To the dismay of our waiter, we ordered one pie to share – clearly, everyone deserves a whole pizza to themselves here in Bologna. Honestly, this was great pizza – and, the crust was so thin, that even after 3 sandwiches, we still had room to enjoy it! We finished up and headed back towards the main square.
We knew we had to cut the food tour short, given the time – we had heard there was one view worth seeing in Bologna, and we had to make the ‘train’ up to see it – and thus, we found ourselves queuing for a tourist train heading up the mountain to the Basilica Santo Luca, which is a viewpoint from which to see the city of Bologna. As we waited, I grabbed some photos of the main square.
The ride up the mountain was a bit ‘scenic’ and provided a little bit of Bologna’s history – for example, taking us through the third wall to the city.
Finally, after a variety of twists and turns (and passing folks who looked like they wished they’d paid ~5 Euro each to ride the ‘train’), we began seeing our target: San Luca. The story goes that someone in the 11th century had received a vision while at the Haggia Sofia that they should build a church on a hill near Rome; they found a monk who knew someone who knew someone in Bologna who knew the hill, and thus, this church was founded.
The church provides an amazing view over the city of Bologna; we even arrived in the real ‘golden hour’ to grab some sunset photos. Amazingly, you can actually walk up to the Church – you have to walk through a series of 666 porticos to do so (we laughed at the number, given the site’s holy history). The views were beautiful.
I’m also a sucker for a cool photo op, so I took some nice shots through the massive open arches of the church.

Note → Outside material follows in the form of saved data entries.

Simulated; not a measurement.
{"formula": "TbBr", "space_group": "R-3m", "property": "band gap and magnetic moments under pressure", "method": {"name": "r²SCAN+rVV10, from cells of slightly less and more volume with the shape and atoms relaxed, at 0 K", "program": "our DFT code", "known_error": "In our tests of r²SCAN on nine mostly stiff crystals without moments, the gap's dE/d ln V was on average 1.0 eV from the measured one and its dE/dP 7 meV per GPa, though a soft crystal's error per GPa can be many times that, and those tests say nothing of a magnet's slopes; none of those tests used our PAW files with 4f in the core."}, "notes": ["Its molecules, chains or layers are only weakly bound to one another, so the modulus, and any slope per GPa, is rough.", "With 4f held in the core, the band edges are those of the other electrons, and the real crystal may have a 4f level between them.", "The remaining notes are on the crystal's structure and ground state.", "Tb is calculated as trivalent, with its 4f electrons held in the core, so their moment and levels are left out. Its PAW file is pslibrary's, regenerated with an added f projector that was set by agreement with VASP.", "r²SCAN+rVV10 can choose the wrong magnetic order, or give one to a crystal that really has none."], "caution": "Some of these results are doubtful; see the notes after them.", "values": {"gap_slope_with_pressure_meV_per_GPa": -4.8, "gap_slope_with_log_volume_eV": 0.13, "least_direct_gap_slope_with_log_volume_eV": -0.47, "log_moment_slope_with_log_volume": -0.01, "hydrostatic_bulk_modulus_GPa": 27.1}, "structure": {"cell": {"a": 3.776, "c": 29.366}, "sites": [["Tb", "6c", 0, 0, 0.1196], ["Br", "6c", 0, 0, 0.3876]], "relaxed_in": "r²SCAN+rVV10", "starting_structure": "a calculated one from the Materials Project"}, "ground_state": {"method": "r²SCAN+rVV10", "program": "our DFT code", "energy_above_hull_meV_per_atom": 13, "band_gap_eV": 0.64, "magnetic_order_without_4f_moments": "antiferromagnetic"}, "notes_on_the_results": {"notes": ["With 2% less and more volume (steps of 0.02 in ln V), and the shape and atoms relaxed, in the same magnetic order, the pressure changes by +0.60 and −0.48 GPa, which is a bulk modulus of 27.1 GPa. Each 1% of volume changes a by 0.21% and c by 0.57%.", "The r²SCAN+rVV10 gap changes by −3 meV when squeezed and by +2 meV when stretched, so dE/d ln V is 0.13 eV and dE/dP is −4.8 meV per GPa.", "The least direct gap changes by +9 meV when squeezed and by −9 meV when stretched, so its dE/d ln V is −0.47 eV and its dE/dP is 17.4 meV per GPa.", "The integral of the spin density's size, which is 0.34 μB per atom, changes by +0.03% when squeezed and by 0.00% when stretched, so d ln m/d ln V is −0.01.", "A slope of under 1 eV in the volume is within the method's error, so even its sign is unsure.", "The remaining notes are on the crystal's structure and ground state.", "An estimate puts this formula's other structure higher. It rests on a stored DFT result in our DFT code's r²SCAN, shifted by a fit to the scale of our DFT code's r²SCAN+rVV10. Only the shift depends on a structure that a learned potential relaxed.", "Where a spin is spread over several atoms, as here, the gap in r²SCAN+rVV10 was typically about half of HSE06's in our tests."]}, "run_times": {"this_property": ["Our DFT code, r²SCAN+rVV10 relaxation in a fixed cell, 7 runs (4 atoms, 432 k-points, spin-polarised): from 9 s (1 step) to 22 s (4 steps) on 16 vCPUs (AMD EPYC), summing to 1.7 min.", "Our DFT code, r²SCAN+rVV10 single point with band energies, 3 runs (4 atoms, 432 k-points, bands at 40 k-points, spin-polarised): 17 to 20 s each on 4 vCPUs (AMD EPYC), summing to 55 s.", "Together these used 31 vCPU-minutes."]}}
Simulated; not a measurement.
{"formula": "AgH2Cl4", "space_group": "P-1", "property": "altermagnetism and spin splitting", "method": {"name": "r²SCAN+rVV10", "program": "dft", "known_error": "Its classing of a given order agreed with a second analysis for all 137 antiferromagnets in our tests, so it is as sure as the calculated order and structure."}, "notes": ["These values belong to the calculated collinear order, which may well not be the real one, and another order would have others.", "In the calculated order, spins are opposed in half of the Ag–Ag pairs at 3.59 Å. The real crystal's pattern can be another.", "The remaining notes are on the crystal's structure and ground state.", "Without a U, the gap in r²SCAN+rVV10 of a compound with moments on an open d shell can be several times too narrow.", "r²SCAN+rVV10 can choose the wrong magnetic order, or give one to a crystal that really has none."], "caution": "The crystal's structure or ground state is in some doubt; see the notes after the results.", "structure": {"cell": {"a": 3.589, "b": 6.558, "c": 6.843, "alpha": 65.07, "beta": 86.28, "gamma": 85.17}, "sites": [["Ag", "1a", 0, 0, 0], ["H", "2i", 0.2243, 0.5707, 0.7721], ["Cl", "2i", -0.0331, 0.7333, 0.7276], ["Cl", "2i", 0.5068, 0.7687, 0.235]], "relaxed_in": "r²SCAN+rVV10", "starting_structure": "a calculated one from the Alexandria database"}, "values": {"is_altermagnet": false, "largest_spin_moment_within_a_sphere_μB": 0.37}, "ground_state": {"method": "r²SCAN+rVV10", "program": "dft", "energy_above_hull_meV_per_atom": 21, "magnetic_order": "antiferromagnetic"}, "notes_on_the_results": {"notes": ["It isn't an altermagnet, since a translation takes one spin's atoms to the other's, which makes the two spins' bands the same at every k-point. None of the orders that were searched is one.", "The remaining notes are on the crystal's structure and ground state.", "A non-collinear magnetic order, of which none was calculated, is likely to be lower.", "In its magnetic order, a distortion shifts atoms by up to 0.03 Å, which is averaged out in the structure that is given."]}}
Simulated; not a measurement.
{"formula": "Cs3Nb2AsSe11", "space_group": "Cc", "property": "each d shell's own U and V, and the gap and moments with them", "method": {"name": "linear response for U and V in r²SCAN, starting from the crystal as relaxed in r²SCAN+rVV10", "program": "dft", "settings": {"element": "Nb"}, "run_in": "r²SCAN+U+V", "as_run": ["The DFT code calculated U and V by linear response in r²SCAN, without spin and with no atom moved, and repeated that until they were self-consistent."], "by_quantity": ["band gap: r²SCAN with its own U and V"], "in_general": "U, the repulsion within a d shell, and V, that with the ligands' p shells, come from their occupations' response to shifted levels, self-consistently in r²SCAN, on the ground state's structure and magnetic order. A U belongs to its functional and orbitals, here the 2+ ions'. Gaps missed measured ones by 0.4 eV on average in chlorides, bromides and chalcogenides, and 1 in oxides. MnF₂'s is over 3 eV too narrow. The DFT code calculates the states, their responses and each U and V. Our own scripts take means, gaps and orbitals' shares from its outputs, and the middle of any V that it gives only as a range.", "caveats": ["U and V are calculated, but the orbitals on which they act were chosen here partly for giving gaps nearer to some measured ones, perhaps including this crystal's."]}, "notes": ["The DFT code calculated U and V by linear response in r²SCAN, without spin and with no atom moved, and repeated that until they were self-consistent."], "structure": {"cell": {"a": 15.275, "b": 13.748, "c": 10.223, "beta": 98.51}, "sites": [["Cs", "4a", 0, 0.0682, 0], ["Cs", "4a", 0.1064, 0.4217, 0.7595], ["Cs", "4a", 0.2501, 0.0761, 0.6695], ["Nb", "4a", 0.1967, 0.2325, 0.2742], ["Nb", "4a", 0.3784, 0.2998, 0.0877], ["As", "4a", 0.4628, 0.1658, 0.8279], ["Se", "4a", 0.0268, 0.1659, 0.6712], ["Se", "4a", 0.0874, 0.31, 0.0856], ["Se", "4a", 0.1132, 0.3379, 0.4324], ["Se", "4a", 0.1305, 0.0868, 0.3299], ["Se", "4a", 0.2024, 0.2122, 0.0195], ["Se", "4a", 0.2929, 0.4608, 0.029], ["Se", "4a", 0.3005, 0.4055, 0.2478], ["Se", "4a", 0.3229, 0.2586, 0.4736], ["Se", "4a", 0.3638, 0.1716, 0.2918], ["Se", "4a", 0.3907, 0.1115, 0.013], ["Se", "4a", 0.3954, 0.3221, 0.8352]], "relaxed_in": "r²SCAN+rVV10", "starting_structure": "a measured one from the Crystallography Open Database"}, "values": {"mean_U_by_linear_response_in_r²SCAN_in_eV": 3.47, "mean_V_to_the_ligands_by_linear_response_in_r²SCAN_in_eV": 0.39, "band_gap_by_r²SCAN+U+V_in_eV": 1.52, "band_gap_by_r²SCAN+U_with_its_own_U_and_no_V_in_eV": 1.45, "largest_moment_of_an_atom_by_r²SCAN+U+V_in_μB": 0}, "notes_on_the_results": {"notes": ["U: Nb1 3.45 and Nb2 3.49 eV. V: Nb–Se 0.58 eV at 2.35 Å and 0.28 eV at 2.94 Å, with 0.26 to 0.52 eV at lengths between.", "Raising the d levels of one Nb atom drives electrons out of its shell at 0.754 per eV with the potential held, and at 0.211 once the other electrons have responded, on average over the Nb atoms. U is roughly the difference of those two rates' reciprocals.", "Occupations of the natural d orbitals, out of 1: Nb1, 3.44 electrons, 0.42, 0.39, 0.37, 0.28, 0.26 of each spin; Nb2, 3.41 electrons, 0.42, 0.39, 0.33, 0.29, 0.26 of each spin.", "Band gap: U and V give 1.52 eV, the same U alone gives 1.45 eV, and plain r²SCAN gives 1.42 eV.", "Within 0.3 eV of the k-mesh's band edges, the valence band is 89% Se p and 3% Nb d, and the conduction band 58% Se p, 16% As p and 13% Nb d. Here d is counted on the 2+ ions' orbitals."]}, "run_times": {"this_calculation": ["r²SCAN+U+V self-consistent Hubbard parameters by DFPT with ground states and bands (34 atoms, 2 k-points, 2-point q-mesh): 45 min on 60 vCPUs (AMD EPYC)."]}}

After this, we headed back into town on the San Luca Express ‘train’ (I pity the cars behind us, slowly going down the mountain…) and enjoyed dinner at a very well-rated restaurant around the corner from our hotel. Of course, we had to try the Tagliatelle ragu (what they call Spaghetti Bolognese here), along with caprese salad, a delicious octopus dish, and pasta with broccoli rabe. All were delicious.
Of course, we ended the meal with a delicious Italian treat – some kind of pastry from Napoli, which included a delicious cream and some kind of liquor pore (as with most decadent desserts here!). They also dropped off a bottle of limoncello for us to enjoy as we wished until the bill was paid.
Needless to say, Bologna has awakened the senses and is a standout on this trip so far (and honestly, a standout to me in Italy from previous memory).